Orange County Moves to Ohio

If you thought the idiots who ran Orange County's finances into the ground were bad, wait until you meet these jokers:

Two months ago, reports emerged that $300,000 in rare coins was missing from a
collection in which the state Bureau of Workers' Compensation (BWC) began
investing in 1998 as a peculiar form of stock hedge. That was bad enough. But
last week, word came that between $10 million and $12 million in coins had
disappeared. That caused BWC director Jim Conrad to announce his resignation,
and launched a flurry of accusations and calls for legal action.

As if my workers comp. rates weren't already too high.  There goes my idea to invest Social Security funds in beanie babies and 60's lunch boxes.  Apparently most of the major lawmakers in the state got large campaign donations from several large coin dealers, and they returned the favor by investing public funds in coins through these dealers.  I often make the argument not to let the government have control of large equity investment funds -- I did not even occur to me to include coins.  One of the things about coins - you have to hold them for a long, long time to make money, in part because commissions markups are so high vis a vis other investments (which explains why coin dealers so readily donated large sums of money for government business).

Reason has a good roundup.  Unfortunately, I am sure this will all lead to more restrictions on spending and speech in campaigns, though it appears the system is working fine - full disclosure of funding sources certainly has everyone running for their lives.
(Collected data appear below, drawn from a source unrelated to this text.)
Formula & Space group & Method & Bulk modulus [GPa] \\
\hline
Cr3MgO24S6 & R3 & r2SCAN+U & 56 \\
LiAl(NH2)4 (lithium aluminum amide) & P21/c & r2SCAN+rVV10 & 16 \\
Simulation summary

At the r2SCAN+rVV10 level, Ni2B(110) deposited on tetragonal GeO2(100) shows a shortest nearest-neighbor distance across the interface of 1.92 Å and a potential step due to the interface dipole of -1.59 eV.
According to r2SCAN+rVV10, Pnma MoGe2(001) on P63/mmc MoTe2(0001) has a shortest nearest-neighbor distance across the interface of 2.74 Å and a potential step due to the interface dipole of 0.08 eV.
At the r2SCAN+rVV10 level, Ti(10-10) deposited on GeSe(100) shows a shortest nearest-neighbor distance across the interface of 2.47 Å and a potential step due to the interface dipole of -0.62 eV.
At the r2SCAN+rVV10 level, ThIr5(10-10) deposited on MgAs4(101) shows a shortest nearest-neighbor distance across the interface of 2.36 Å and a potential step due to the interface dipole of 1.00 eV.
At the r2SCAN+rVV10 level, P63/mmc MnSb(10-10) on F-43m Li2AgSb(110) shows a shortest nearest-neighbor distance across the interface of 2.72 Å and a potential step due to the interface dipole of 1.28 eV.
At the r2SCAN+rVV10 level, Ta3B2(100) deposited on BaNiF6(11-20) shows a shortest nearest-neighbor distance across the interface of 1.93 Å and a potential step due to the interface dipole of -2.95 eV.
According to r2SCAN+rVV10, Hf(10-10) deposited on La2O2Te(102) has a shortest nearest-neighbor distance across the interface of 2.06 Å and a potential step due to the interface dipole of 2.16 eV.
At the r2SCAN+rVV10 level, PtTe(0001) deposited on CaPdF6(01-12) shows a shortest nearest-neighbor distance across the interface of 2.55 Å and a potential step due to the interface dipole of -1.59 eV.
At the r2SCAN+rVV10 level, HoAs(100) deposited on RuGa2(010) shows a shortest nearest-neighbor distance across the interface of 2.37 Å and a potential step due to the interface dipole of -0.94 eV.
According to r2SCAN+rVV10, PdCoO2(0001) deposited on CaF2(111) has a shortest nearest-neighbor distance across the interface of 2.17 Å and a potential step due to the interface dipole of 1.02 eV.
According to r2SCAN+rVV10, TiSi(001) deposited on hexagonal CdS(11-20) has a shortest nearest-neighbor distance across the interface of 2.27 Å and a potential step due to the interface dipole of -0.40 eV.
At the r2SCAN+rVV10 level, P-6m2 MoP(10-11) on I-42m Cu2HgSiTe4(110) shows a shortest nearest-neighbor distance across the interface of 2.40 Å and a potential step due to the interface dipole of -0.28 eV.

The real solution is to make elected officials take a real fiduciary interest in the state's investment funds (pensions probably being the largest).  What they would prefer to do is to legislate a set of rules and then leave managers to follow these rules, giving them plausible deniability.  What they should do is sit down once a quarter and review portfolio investment performance and asset allocations.

One Comment

  1. The Cat:

    I usually enjoy your discussions. But your conclusion that "What [elected officials] should do is sit down once a quarter and review portfolio investment performance and asset allocations." gives me tremendous pause. Your whole supposition is that the investment process (which should not be political), was corrupted by politics. To put the hens in charge of the fox den is nearly as bad as putting the foxes in charge of the henhouse - both houses get wiped out, one through cunning and the other through ignorance.
    If we truly believe that having public funds for taking care of private individuals is a valid government interest (I don't believe it is), then the person/entities chosen for that task must either be completely immune from political manipulation, or possessing perfect character and integrity. Both preclude an elected official.